For some it’s an issue of whether they’ll return your hedge trimmer. For others, it's whether your untrimmed hedges are bringing down property values. In both cases, good fences make good neighbors; remember that your actions affect other people, but you also don't get much say in what happens next door. Find a neighborhood that strikes the balance you can live with. 

Bottom line: find out who will be sharing your white picket fence, because you want to be on good terms with the people you'll be seeing everyday, and hopefully inviting to the neighborhood cookout. 
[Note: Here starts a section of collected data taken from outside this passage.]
compound & symmetry & method & θD from the mean sound velocity [K] \\
\hline
intermetallic RuIrGa2 & #123 & r²SCAN & 397.5 \\
CdB2TiO6 & #148 & HSE06 & 592.5 \\
Cs2K2ZnAs2 & R-3m & GGA-PBEsol & 143.1 \\
RhCu5 & Cmmm & HSE06 & 323.0 \\
MoAl & P4/nmm & GGA-PBEsol & 527.3 \\
rubidium potassium cadmium telluride (RbKCdTe2) & #119 & GGA-PBEsol & 104.0 \\
cesium thallium iodide (CsTl2I3) & #164 & GGA-PBEsol & 97.22 \\
Sr2AuP & R-3m & PET-OMAD-S (machine-learned potential) & 207.1 \\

PET-OMat-S+D3(BJ) (machine-learned potential) run on Ga2In2P3Sb (Cmm2, orthorhombic), ordered variant in Ima2 finished: bulk modulus B = 63 GPa
MACE-MPA-0+D3(BJ) (machine-learned potential) run on Al4As2NP (I-4, tetragonal) finished: bulk modulus B = 109 GPa
SevenNet-l3i5 (machine-learned potential) run on MnNi2O4 (Fd-3m, cubic) (remark: not the ground state) finished: bulk modulus B = 149 GPa
PET-OMat-S (machine-learned potential) run on AlAs3Ga3Sb (P3m1, trigonal) finished: bulk modulus B = 53 GPa
MACE-MPA-0+D3(BJ) (machine-learned potential) run on W3MoTe8 (Pmm2) finished: bulk modulus B = 45 GPa
MACE-MPA-0 (machine-learned potential) run on As5Ga6P (P3m1, trigonal) finished: bulk modulus B = 70 GPa
PET-OMat-S (machine-learned potential) run on In2Al2GaP5 (C2) finished: bulk modulus B = 72 GPa
MACE-MPA-0 (machine-learned potential) run on Al9MoTaTi (Fmm2, orthorhombic) finished: bulk modulus B = 148 GPa
GGA-PBE run on MnPtSi (F-43m, cubic) finished: bulk modulus B = 139 GPa
GGA-PBE run on L12 Pt3Fe (Pm-3m) (remark: not the ground state) finished: bulk modulus B = 226 GPa
r²SCAN run on fcc Pd finished: bulk modulus B = 186 GPa; vs experiment: bulk modulus = 184 GPa (fcc)
r²SCAN run on C40 CrSi2 finished: bulk modulus B = 220 GPa; vs experiment: bulk modulus = 172 GPa (single crystal)
GFN1-xTB (tight binding) run on AlGa3N4 (Pm-3m, cubic) finished: bulk modulus B = 115 GPa
PET-MAD-S 1.6 (machine-learned potential) run on AlBi3In2 (P3m1, trigonal) finished: bulk modulus B = 38 GPa
rigid-ion Morse (force field) run on Ge2O8SiSn (Cmm2, orthorhombic) finished: bulk modulus B = 270 GPa
SevenNet-0 (machine-learned potential) run on zincblende ClCu finished: bulk modulus B = 61 GPa; vs experiment: bulk modulus = 38.1 GPa (powder, high-pressure neutron diffraction)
Calculated properties

## amorphous InGaZnO4 quenched at 3 K/ps, O vacancy (charge +1; the missing O was bonded to 3 Ga; nearest metals Ga at 1.9 Å, Ga at 1.9 Å, Ga at 2.2 Å, Ga at 2.9 Å and Zn at 3.4 Å)
DFT (r2SCAN) results
remark: not checked against measurements; a learned potential made the glass; this form is never the stable one in HSE06
standard deviation of the whole ESR pattern from In, Ga and H hyperfine splittings: 55.1 mT
standard deviation of the whole ESR pattern from In, Ga and H hyperfine splittings (without the nucleus that adds most): 10.5 mT
participation ratio of the spin (as a share of a cell of about 170 atoms): 0.048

First-principles data

## Nb₃B₄ in Immm, [100] axis strained uniaxially by +3.6%
optPBE-vdW results
D(E) averaged from about 0.2 eV below to about 0.2 eV above EF: 0.299 states/eV per atom

## Mo₅Pt₄Mn in P4/mmm
LDA results
remark: doubtful
D(E) averaged from about 0.2 eV below to about 0.2 eV above EF: 0.861 states/eV per atom

## Co₄Ag₃ in R-3m, [11-20] axis strained uniaxially by +1.5%
r2SCAN results
D(E) averaged from about 0.2 eV below to about 0.2 eV above EF: 0.612 states/eV per atom
spin polarization near the Fermi level: -58.39 %
largest local spin magnetic moment μ_spin: 1.998 μB
energy difference ΔE with respect to the unstrained lattice: 1.418 meV/atom
uniaxial stress (tension positive): 2.204 GPa

## ZrNbW in Imma
rev-vdW-DF2 results
D(E) averaged from about 0.2 eV below to about 0.2 eV above EF: 1.068 states/eV per atom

Simulation summary

| Formula | Space group | Theory | Result |
|---|---|---|---|
| anti-K2NiF4-type Ca4As2O | - | DFT-r2SCAN | bulk modulus K 62 GPa |
| LaY7N8 | Fm-3m, No. 225 | DFT-r2SCAN | enthalpy of formation -1.9 eV/atom |
| FeRuGe3 | P-4c2, No. 116 | DFT-r2SCAN | cell volume per atom 15 Å3/atom |
| HgSb2O6 | P-31m, No. 162 | r2SCAN+rVV10 | enthalpy of formation -1.3 eV/atom |
| (02-21) PbGe51 surface | R3, No. 146 | DFT-r2SCAN | surface formation energy 0.9 J/m^2 |
| V2MoO7 | P-1, No. 2 | r2SCAN+U | density ρ 4.17 g cm⁻³; energy above the lowest-energy combination of other phases 57 meV per atom; N(E_F) 0.05 per eV per atom |
| benitoite (BaTiSi3O9) | - | DFT-r2SCAN | total magnetic moment per atom 0.0 μ_B/atom |
| Li5Be4Mo8Si12N32 | C2/m | r2SCAN+rVV10 | elastic shear modulus 99 GPa; Young's modulus 243 GPa |
| LiCuP6O16 | P1, No. 1 | DFT-HSE06 | calculated minimum direct energy gap 3.29 eV |
| GaAlS3 | Cmc21, No. 36 | r2SCAN+rVV10 | density ρ 3.28 g cm⁻³; energy above the lowest-energy combination of other phases 5 meV per atom; E_coh per atom 4.24 eV/atom |
| Zn4TcN5 | I-4, No. 82 | DFT-HSE06 | enthalpy of formation 0.1 eV/atom |
| Zr26Ni27Sn26Sb | F-43m, No. 216 | DFT-r2SCAN | elastic shear modulus 75 GPa; Young's modulus 189 GPa |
With GGA-PBEsol, we obtain for Mg2Y3 in P4/mmm (at 4.5 GPa) a reflectance R at λ = 589 nm of 56.47 %, a n(589 nm) of 2.927, an extinction coefficient κ (λ = 589 nm) of 3.387 and an extinction coefficient κ (λ = 193 nm) of 1.717.
With HSE06+BSE, we obtain for tetragonal SrTa₂O₆ (strontium metatantalate) in P4/mmm, no. 123 ((001)-plane biaxial strain: +1%) a reflectance R at λ = 589 nm of 15.85 % and a n(589 nm) of 2.323.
DFT results

Task: estimate the r2SCAN+rVV10 result for PdCr3Te8 [R-3m].
Answer: states at the Fermi level per eV per atom of its element (Pd 4d) 0.17, states at the Fermi level per eV per atom of its element (Cr 3d) 0.25, states at the Fermi level per eV per atom of its element (Te 5s) 0.008 and states at the Fermi level per eV per atom of its element (Te 5p) 0.44

Q: What does r2SCAN+rVV10 give for HgNF [P21/c, No. 14]?
A: The calculated least direct gap with spin-orbit coupling is 2.92 eV.

Task: estimate the r2SCAN+rVV10 result for In2IrLaTe [P4/mmm, No. 123].
Answer: bulk modulus 75 GPa

Q: What does r2SCAN+rVV10 shifted to the HSE06 gap give for lizardite (Mg3Si2O9H4) [P31m, No. 157]?
A: The onset of direct absorption at 1 per μm is 6.32 eV, the calculated onset above band gap is 0.04 eV, the onset of direct absorption at 10 per μm is 8.76 eV, the direct absorption at 589 nm is 0.00 per μm and the efficiency of an ideal solar cell 0.5 μm thick by direct absorption is 0.0 %.

Task: estimate the r²SCAN result for LaMoMnSi2 [I-4m2].
Answer: interband ε2 (3 eV) 13 and interband ε2 (5 eV) 9.3

Q: What does r²SCAN give for RuCa2Ge2 [C2/m, No. 12]?
A: The states at the Fermi level per eV per atom of its element (Ca 3d) is 0.34, the states at the Fermi level per eV per atom of its element (Ru 4d) is 0.96, the states at the Fermi level per eV per atom of its element (Ge 4s) is 0.025 and the states at the Fermi level per eV per atom of its element (Ge 4p) is 0.39.

Q: What does r²SCAN give for copper iron diselenide [P-42m, No. 111]?
A: The bulk modulus is 40 GPa.

Task: estimate the r2SCAN+rVV10 result for C15H21BrO2 [P21, No. 4].
Answer: energy above hull 132 meV/atom, cohesive energy 4.60 eV/atom and density 1.60 g/cm³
Computed values

FeDySi (P4/nmm, No. 129) by r2SCAN meta-GGA => EFG tensor eigenvalue V_zz for Fe -0.39 ×10²¹ V/m², Fe quadrupolar asymmetry parameter η_Q 0.74, EFG tensor eigenvalue V_zz for Si 0.58 ×10²¹ V/m², Si quadrupolar asymmetry parameter η_Q 0.72
Na2In2B2P4O18H2 (P2_1/c, No. 14) by r2SCAN meta-GGA => EFG tensor eigenvalue V_zz for B -0.27 ×10²¹ V/m², B quadrupolar asymmetry parameter η_Q 0.81, abs(C_Q) for B 0.264 MHz, max. NQR freq. (B) 0.146 MHz
Nb4LaNaO12 (I4/mmm, No. 139) by r2SCAN meta-GGA => EFG tensor eigenvalue V_zz for Na 0.035 ×10²¹ V/m², Na quadrupolar asymmetry parameter η_Q 0.00, abs(C_Q) for Na 0.089 MHz, max. NQR freq. (Na) 0.044 MHz, EFG tensor eigenvalue V_zz for La -1.57 ×10²¹ V/m², La quadrupolar asymmetry parameter η_Q 0.00
SnCaRb2O4 (I-4, No. 82) by r2SCAN meta-GGA => EFG tensor eigenvalue V_zz for Ca 3.14 ×10²¹ V/m², Ca quadrupolar asymmetry parameter η_Q 0.00, abs(C_Q) for Ca 3.10 MHz, max. NQR freq. (Ca) 0.664 MHz, EFG tensor eigenvalue V_zz for Sn 5.82 ×10²¹ V/m², Sn quadrupolar asymmetry parameter η_Q 0.00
DFT results

- Sc6SeTe8 in P3m1, #156: SevenNet-l3i5 (machine-learned potential) (remark: doubtful: it includes the strain energy of another functional's geometry) energy of formation -1.2 eV per atom
- B2SbAs in Cm, Cm order with 44% unlike pairs: DFT (r2SCAN) energy of formation 0.2 eV per atom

Where are the city limits?

Often, you pick a home due to its proximity to where you work. So while living near the city means being close to all the amenities you need, you may find it valuable to live on the edge of town if that's where the office is. Some people take it even further and live just beyond town -- which may buy them certain freedoms from town regulations and taxation. Yes, living away from the city means longer drives to resupply and see some of your friends. But there's a compromise here. If you're split on the issue, look for homes off major arteries (or short back roads) and near city limits that will get you to your usual destinations quickly. Boom: all of the gain, none of the cost.

Waste management discounts

What seems like a no-brainer is more nuanced than you'd think. Estates near sewage plants are cheaper and can include massive plots of land. Depending what you use the land for (raising hogs?), the price point can be a major boon. Regardless of your lifestyle, research what you're in for: if that plot is your new home, visit the land on multiple days and times. If you have a consistent wind pushing the air away from your home, you may have just stumbled upon the deal of the century.